VBR targets a specific average bitrate over the whole clip; the encoder shifts bits between scenes but still hits that average. Constant Quality (CRF) targets a quality level instead, so a busy action film ends up larger than a static interview shot at the same CRF. Use VBR when you need a predictable total size; use CRF when you care about consistent picture quality.

Can I shrink the audio track too?

Yes. Under Audio Codec the default for DivX output is MP3; lowering MP3 bitrate to 128 kbps (from a typical 192 or 320 kbps) saves around 1 MB per minute. For DivX Home Theater compliance, AC-3 (Dolby Digital) is also supported, but MP3 at 128-192 kbps is the safest cross-device choice.

Does compressing also remove the DRM on protected DivX files?

No. If the input is a DRM-protected DivX VOD purchase (the .divx extension was also used for the now-discontinued DivX Video-on-Demand store), the encoder cannot read the encrypted stream. You'll need an unprotected source file. The conversion does not break, strip, or attempt to circumvent DRM.

Why does my compressed file look worse even though the bitrate is similar?

MPEG-4 ASP doesn't recompress losslessly — every encode pass adds artefacts. If you start from an already-compressed DivX file and re-encode at the same bitrate, the second pass has to discard information again and the result will look softer than the source. For best results, re-encode from the highest-quality master you have, or move to a more efficient codec (H.264/HEVC) so you can lower the bitrate further without visible loss.
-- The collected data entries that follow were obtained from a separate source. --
compound  symmetry  case  functional  remark  result
one calcium atom on an unsupported, defect-free monolayer of 1T-HfS$_{2}$  -  -  rev-vdW-DF2 on r²SCAN+rVV10 geometries  the same calculation in r2SCAN+rVV10 missed its lab check  E$_{bind}$ at the most favourable binding site, free-atom reference, positive when bound 3.47 eV
Si(111) with a monolayer of H (one on each outermost Si atom)  -  etch step (*Si)GeH3 + H2O(g) → *SiH + GeH3(OH)(g) (H2O breaking the last Ge-Si back bond), simulation cell of 1.15 nm²  r²SCAN+rVV10  -  ZPE correction to the activation energy from the adsorbed state 0.03 eV; vibrational zero-point correction to the saddle-point energy relative to the infinitely separated reactants 0.04 eV; ΔZPE for reactant adsorption 0.01 eV; zero-point correction ΔE$_{ZPE}$ to the energy of reaction from isolated reactants to isolated products -0.01 eV
gaseous InCl3(thf)  -  name: trichloro(tetrahydrofuran)indium  B2GP-PLYP-D3(BJ)//ωB97X-D3(BJ)  not checked against measurements  vertical ionisation energy (VIE) 10.89 eV; ionization energy (adiabatic) 9.90 eV; EA_vert 0.13 eV; adiabatic electron affinity (AEA) with the anion as a loose complex of fragments 1.47 eV; anion VDE (anion is a weakly bound complex of fragments) 3.66 eV
SiH$_{3}$N(CH$_{3}$)$_{2}$/TaSi$_{2}$(10$\bar{1}$2) (Si-terminated)  -  -  rev-vdW-DF2  this method missed its lab check on binding energies; some starts fell apart, so it may be short-lived  free energy of adsorption with harmonic vibrational contributions at 200 °C and 10 Pa -0.19 eV; free energy of adsorption with harmonic vibrational contributions at 300 °C and 10 Pa 0.11 eV; free energy of adsorption with harmonic vibrational contributions at 400 °C and 10 Pa 0.41 eV
inward diffusion of O at the Al/Sc-terminated Al3Sc(111) surface  -  the most weakly bound atom of an adsorbed layer of 10.3 O atoms/nm² (9 per cell), with the others left on the surface, from its most stable site on the surface to that up to 2.15 Å deep  BEEF-vdW on rescaled rev-vdW-DF2 geometries  not checked against measurements; the layer reconstructs the surface, and other reconstructions may be lower  overall energy barrier without zero-point correction 1.48 eV
Bi adatom on free-standing monovacancy graphene (one C atom missing)  -  -  RPBE on r²SCAN+rVV10 geometries  not checked against measurements  penetration barrier through the sheet from the landing site 7.23 eV
a-InGaZnO$_{4}$ model prepared by cooling at 3 K/ps  -  O atom (bonded to 3 In and 1 Zn; 2.58 Å from the defect) at an O vacancy holding one H (charge +1; as H on metal; the missing O was bonded to 2 Ga and 1 Zn; nearest metals Ga at 1.8 Å, Ga at 2.0 Å, Zn at 2.7 Å, Zn at 2.9 Å and Zn at 3.2 Å)  HSE06 on r²SCAN geometries  such values missed their lab check; a learned potential made the glass  C_Q(¹⁷O) 2.01 MHz
Ru(EtCp)2 adsorbed on Ru(0001)  -  -  rev-vdW-DF2  -  shortest C–Ru bond length between adsorbate and surface 2.36 Å; shortest H–Ru bond length between adsorbate and surface 1.98 Å; longest C-C bond length in the adsorbate 1.53 Å; d$_{max}$(Ru-C) within the adsorbate 2.23 Å; C-H bond length of the adsorbed species 1.14 Å
gallium-doped ZrO$_{2}$ in the polar Pca2_1 phase, Ga on 6.25% of cation sites with compensating V_O on 1.56% of O sites  -  (111)-oriented film, ε = +1% (biaxial), one Zr$_{30}$Ga$_{2}$O$_{63}$ special quasirandom structure, monodomain, x1 along the long cell axis, x3 along P referenced to fluorite  r2SCAN  not checked against measurements  C11 274 GPa; C22 362 GPa; C33 378 GPa; C23 123 GPa; C13 82 GPa; C12 101 GPa
BHOC(CH3)(CHC(CH3)(O)) adsorbed on Cu(111)  -  -  rev-vdW-DF2  some starts fell apart, so it may be short-lived  q$_{Bader}$(ads) -0.26 e; ΔΦ (after minus before adsorption) at one adsorbate per 0.9 nm² -0.99 eV; wavenumber of the stiffest harmonic adsorbate mode 3072 cm^-1
GaAs  F-43m  in shear on (111) along [11-2], other stresses relaxed  r2SCAN  -  modulus of rigidity at low strain 39 GPa
180°-twisted HfSe$_{2}$ bilayer with AbC AcB stacking  -  stacking read from the bottom up, capitals denote anions, electrostatically doped in a symmetric double-gate geometry, carrier temperature 300 K, ions clamped  rev-vdW-DF2  not checked against measurements  p_1/p$_{tot}$ (layers numbered from the bottom) at hole doping p$_{tot}$ = 3×10¹³ cm⁻² 0.57; p_2/p$_{tot}$ (layers numbered from the bottom) at hole doping p$_{tot}$ = 3×10¹³ cm⁻² 0.43; p_1/p$_{tot}$ (layers numbered from the bottom) at hole doping p$_{tot}$ = 1×10¹³ cm⁻² 0.66; p_2/p$_{tot}$ (layers numbered from the bottom) at hole doping p$_{tot}$ = 1×10¹³ cm⁻² 0.34; p_1/p$_{tot}$ (layers numbered from the bottom) at hole doping p$_{tot}$ = 0.3×10¹³ cm⁻² 0.74; p_2/p$_{tot}$ (layers numbered from the bottom) at hole doping p$_{tot}$ = 0.3×10¹³ cm⁻² 0.26
short-circuited TiB$_{2}$(0001)/Al$_{0.75}$Sc$_{0.25}$N(0001)/TiB$_{2}$(0001) capacitor with a wurtzite film and Ti-terminated electrodes  -  abrupt-interface single-domain slab with 8 cation planes, minority cations forming ordered zigzag chains, film lattice imposed in plane on AlB$_{2}$-type TiB$_{2}$  LDA on r²SCAN+rVV10 geometries  the same calculation in HSE06 missed its lab check; the electrode is strained by up to 6.8%  electron barrier Φ$_{e}$ at the interface with negative bound polarization charge 0.96 eV; φ$_{Bn}$ at the interface where P points from the film into the electrode 1.32 eV; hole barrier height for polarization directed away from the interface 2.64 eV; Schottky barrier for holes Φ$_{Bp}$ (P toward the contact) 2.28 eV
amorphous In-Ga-Zn oxide (In:Ga:Zn = 3:1:1)  -  Zn atom (neighbours O at 1.90, 1.92, 2.07 and 2.11 Å; nearest metal In at 3.08 Å; 4.74 Å from the defect) at an O vacancy holding two H (charge +1; as two H on metals; the missing O was bonded to 1 In and 3 Zn; nearest metals Zn at 2.0 Å, Zn at 2.1 Å, In at 2.2 Å, Zn at 2.8 Å and Zn at 3.3 Å)  r2SCAN  a learned potential made the glass; the structure isn't a minimum in HSE06; the isotropic part lacks core polarization; this form is never the stable one in HSE06  contact hyperfine coupling to the Zn-67 nucleus -9.7 MHz; principal value of A(⁶⁷Zn) with the smallest magnitude -7.3 MHz; intermediate-magnitude principal value of the ⁶⁷Zn hyperfine tensor -9.5 MHz; ⁶⁷Zn hyperfine principal value (largest in magnitude) -12.4 MHz
aqueous-phase hydrolysis of the Si-Ge linkage by water in the SiH(GeH$_{3}$)F-GeH$_{3}$ cluster representing SiGe  -  +3 explicit H2O, pure H2O, associative  r²SCAN-D4/SMD//B3LYP-D4  this method missed its lab check  free energy of the pre-reaction complex with respect to the isolated reactants at 25 °C 22.7 kJ mol⁻¹; relative free energy ΔG of the adduct IM1 at 25 °C (separated reactants taken as zero) 57.8 kJ mol⁻¹; ΔG‡(TS2) with respect to the separated reactants for Si–Ge bond scission at 25 °C 68.7 kJ mol⁻¹; Gibbs free energy of the second intermediate (bond cleaved, new group on the central atom) relative to the separated reactants at 25 °C 58.3 kJ mol⁻¹; G(product complex) − G(separated reactants) at 25 °C -69.5 kJ mol⁻¹
gas-phase reaction Ni(PF3)4 → Ni(PF3)3 + PF3  -  -  a collision-limit estimate on r²SCAN-D4//PBE0-D3(BJ)  not checked against measurements  log₁₀ of the upper-bound high-pressure-limit rate coefficient in s⁻¹ at 200 °C 2.2; log₁₀ of the upper-bound high-pressure-limit rate coefficient in s⁻¹ at 300 °C 5.5; log₁₀ of the upper-bound high-pressure-limit rate coefficient in s⁻¹ at 400 °C 7.9
the aqueous cleavage of the Si-C bond of Si(OH)3-CH2SiH3 (a cluster model of SiC or SiCO) by H3PO4  -  3 further explicit waters, etchant at 1 mol/L, dissociative path  B3LYP-D4/C-PCM  this method missed its lab check  Gibbs free energy increase at 25 °C between the two points that define the ωB97M-V barrier 140.1 kJ mol⁻¹
otherwise H-terminated Ge(110)  -  band of the Ge-H stretch of GeH bonded to three Ge (mixed with the Si-H stretch of SiH bonded to Ge; one mode per cell) at the reacting site after the step SiH3* → SiH* + H2(g) (at two bonded surface atoms (Ge-SiH3 and Ge-H)), in-plane cell area of 1.4 nm²  rev-vdW-DF2  not checked against measurements; the product may have lower forms  IR intensity per cell with the field normal to the surface 9.6 km/mol
Σ51 (117)[1-10] symmetric tilt grain boundary in rock-salt TiN  -  -  r²SCAN + Landauer transport  this method missed its lab check on pure metals' clean boundaries; may not be converged  resistance–area product (RA) 1.82 fΩ m²; electron reflection coefficient R (mean) 67.9 %; Landauer conductance divided by cross-sectional area 0.3724 ×10¹⁵ S/m²
polar Pca2₁ phase of HfO$_{2}$ with 6.25 cat.% Sc and F on 3.12% of anion sites  -  cell and ions relaxed to zero stress, single Hf$_{30}$Sc$_{2}$O$_{62}$F$_{2}$ SQS cell, single-domain state, 1 along the long axis, 3 along P measured from the fluorite phase  PBEsol  not checked against measurements  C11 383 GPa; C22 389 GPa; C33 385 GPa; C23 129 GPa; C13 114 GPa; C12 148 GPa
ruthenium aluminide (RuAl)  Pm$\bar{3}$m  Cr_Al at the unstable stacking fault (USF) of the [001](110) slip system  r2SCAN  this method probably overstates the magnetism  local magnetic moment on Cr in the site adjacent to the fault plane 0.19 μ_B; local magnetic moment on Cr in the bulk-like region away from the fault 0.01 μ_B
beta-silicon nitride  -  Nb-for-Si substitution (Nb$_{\mathrm{Si}}$), M$_{tot}$ = 1 μ_B at q = 0, M$_{tot}$ = 2 μ_B at q = -1  DD-r²SCAN  such values missed their lab check  Franck–Condon relaxation energy in charge state 0 after a vertical transition from charge state -1 0.85 eV; dimensionless Huang–Rhys coupling constant S for the defect relaxing in charge state 0 from its charge -1 geometry 18; effective mode energy in charge state 0, one-dimensional 0/-1 configuration coordinate 39 meV; Franck–Condon relaxation energy in charge state -1 after a vertical transition from charge state 0 0.86 eV; dimensionless Huang–Rhys coupling constant S for the defect relaxing in charge state -1 from its charge 0 geometry 18; effective mode energy in charge state -1, one-dimensional 0/-1 configuration coordinate 40 meV
product complex of the gas-phase reaction Hf(N(CH3)2)4 + Si(NH2)4 → Hf(NHSi(NH2)3)(N(CH3)2)3 + HN(CH3)2  -  singlet; second reactant: a molecular model of an amino group; surface modeled: silicon nitride  ωB97M-V//ωB97X-D3(BJ)  not checked against measurements  H(298 K) − ΣH(free reactants, 298 K) -112.1 kJ mol⁻¹
amorphous SiCN:H dielectric whose H atomic fraction is 21% (represented by Si$_{46}$N$_{32}$C$_{26}$H$_{28}$)  -  one Ar atom, at the bottleneck of one simulation cell, in a ring of 6 Si, 3 C and 3 N atoms, centered 1.29 Å from the nearest atom of the unperturbed glass, shortest contact Ar–H 1.98 Å  r²SCAN on r²SCAN+rVV10 geometries  not checked against measurements; the glass is a bond-switching model  gas permeation barrier, taken as the maximum insertion energy along the easiest path through the glass with respect to the free gas 5.07 eV; diffusion energy barrier ΔE$_{diff}$ (top of the easiest pathway through the glass, with the lowest-energy site as zero) 4.98 eV
the first transition state in the aqueous oxidation of the Si-Si bond of Si(OH)2-Si on an edge of a ten-atom cage cut from silicon and capped with H, as on a (100) face (a cluster model of silicon) by HO2⁻  -  3 further explicit waters, etchant at 1 mol/L, multistep oxidation; at this point: Si-O forms  ωB97M-V/SMD//B3LYP-D4  -  Wiberg index of the scissile Si–Si bond to the leaving group 0.83; IAO charge on the central Si atom 1.17 e; IAO charge q(Si) of the leaving atom -0.06 e; bond order (Wiberg) of the nascent Si–O bond 0.18
amorphous In-Ga mixed oxide with a molar In-to-Ga ratio of 1:1  -  In atom (bonded to 6 O at 2.13 to 2.32 Å), sample 4, generated by quenching, no defect introduced  HSE06 on r²SCAN geometries  such values missed their lab check, which had only other elements; a learned potential made the glass  ¹¹⁵In C_Q -215 MHz
P21/c-phase ZrO$_{2}$ with 6.25% of the cation sites taken by Ta and 3.12% of the anion sites taken by N  -  stress-free, Zr$_{30}$Ta$_{2}$O$_{62}$N$_{2}$ SQS supercell, one configuration  PBEsol  not checked against measurements  direction-averaged optical permittivity 5.48
bare (111) facet of bixbyite-structured In$_{2}$O$_{3}$  -  top In atom (originally bonded to 5 O) carrying 1 SCH3 (the surface has 1 H on its O atoms), surface area of 1.78 nm² per cell  r²SCAN+rVV10  a state may be metastable  Bader charge on In 1.82 e; overall QTAIM (Bader) charge of the ligands -0.50 e; outward shift of the In atom 0.20 Å; minimum In-surface bond length 2.14 Å; number of bonds still linking the In atom to the surface 5
molecular O$_{2}$ interstitial defect in amorphous GaZnO (Ga/Zn = 2/1)  -  next to a cavity, relaxed structure at charge 0: triplet O$_{2}$ bound to Zn through one O at 2.44 Å, second O not metal-bound  HSE06 (relaxed in HSE06)  a learned potential made the glass; not checked against measurements, and a related check on crystals missed; one site in one model  correlation energy U including structural relaxation 0.21 eV
methyl-terminated OSG (SiCOH) with Me/Si ≈ 0.67 (Si$_{27}$C$_{18}$O$_{45}$H$_{54}$ cell)  -  reaction Si-CH3 + NH3 → Si-NH2 + CH4 of one molecule with one Si-CH3 bond, at the TS, single site selected for low E$_{TS}$, initial d(Si–C) = 1.83 Å, attacked Si bonded to 3 O + 1 C, leaving C to 3 H + 1 Si at θ = 110°, 110°, 113° from this bond  r²SCAN+rVV10  the glass is a bond-switching model  imaginary frequency ν‡ with the rest of the glass network frozen 1215 cm^-1; distance of the departing carbon atom from the attacked silicon atom 2.36 Å; Si(attacked)–N(molecule) distance 1.83 Å; internuclear distance r from the transferred H to the N of the attacking molecule 1.19 Å; distance between the leaving-group carbon and the transferring hydrogen 1.55 Å
gaseous CF3CHFCF3  -  name: 1,1,1,2,3,3,3-heptafluoropropane  PBE0-D3(BJ)//ωB97X-D3(BJ)  -  vertical ionisation energy (VIE) 13.20 eV; ionization energy (adiabatic) 12.06 eV
gaseous Rh(SiH3)(CO)2  -  name: dicarbonyl(silyl)rhodium  ωB97M-V//ωB97X-D3(BJ)  -  Rh 4d AO contribution to the ionized MO (vertical ionization) 78 %; Rh 5s AO contribution to the ionized MO (vertical ionization) 12 %; Si 3p AO contribution to the ionized MO (vertical ionization) 6 %; rms radius of the orbital vacated by ionization without geometry relaxation 1.3 Å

Is there a file size or upload limit?

xConvert handles files up to several GB in the browser, but very large uploads are limited by your RAM and the time your tab stays open. For multi-GB DivX rips, expect long upload + encode times — a 4 GB file on a 10 Mbps line takes around 55 minutes to upload alone.

Can I batch-compress a folder of DivX files?

Yes — drop multiple files on the upload zone and apply the same settings to each. Each file is processed in turn and downloaded as a separate .divx. If you want a different container (MKV or MP4) at the end, use DivX to MKV or DivX to MP4 with the same compression options.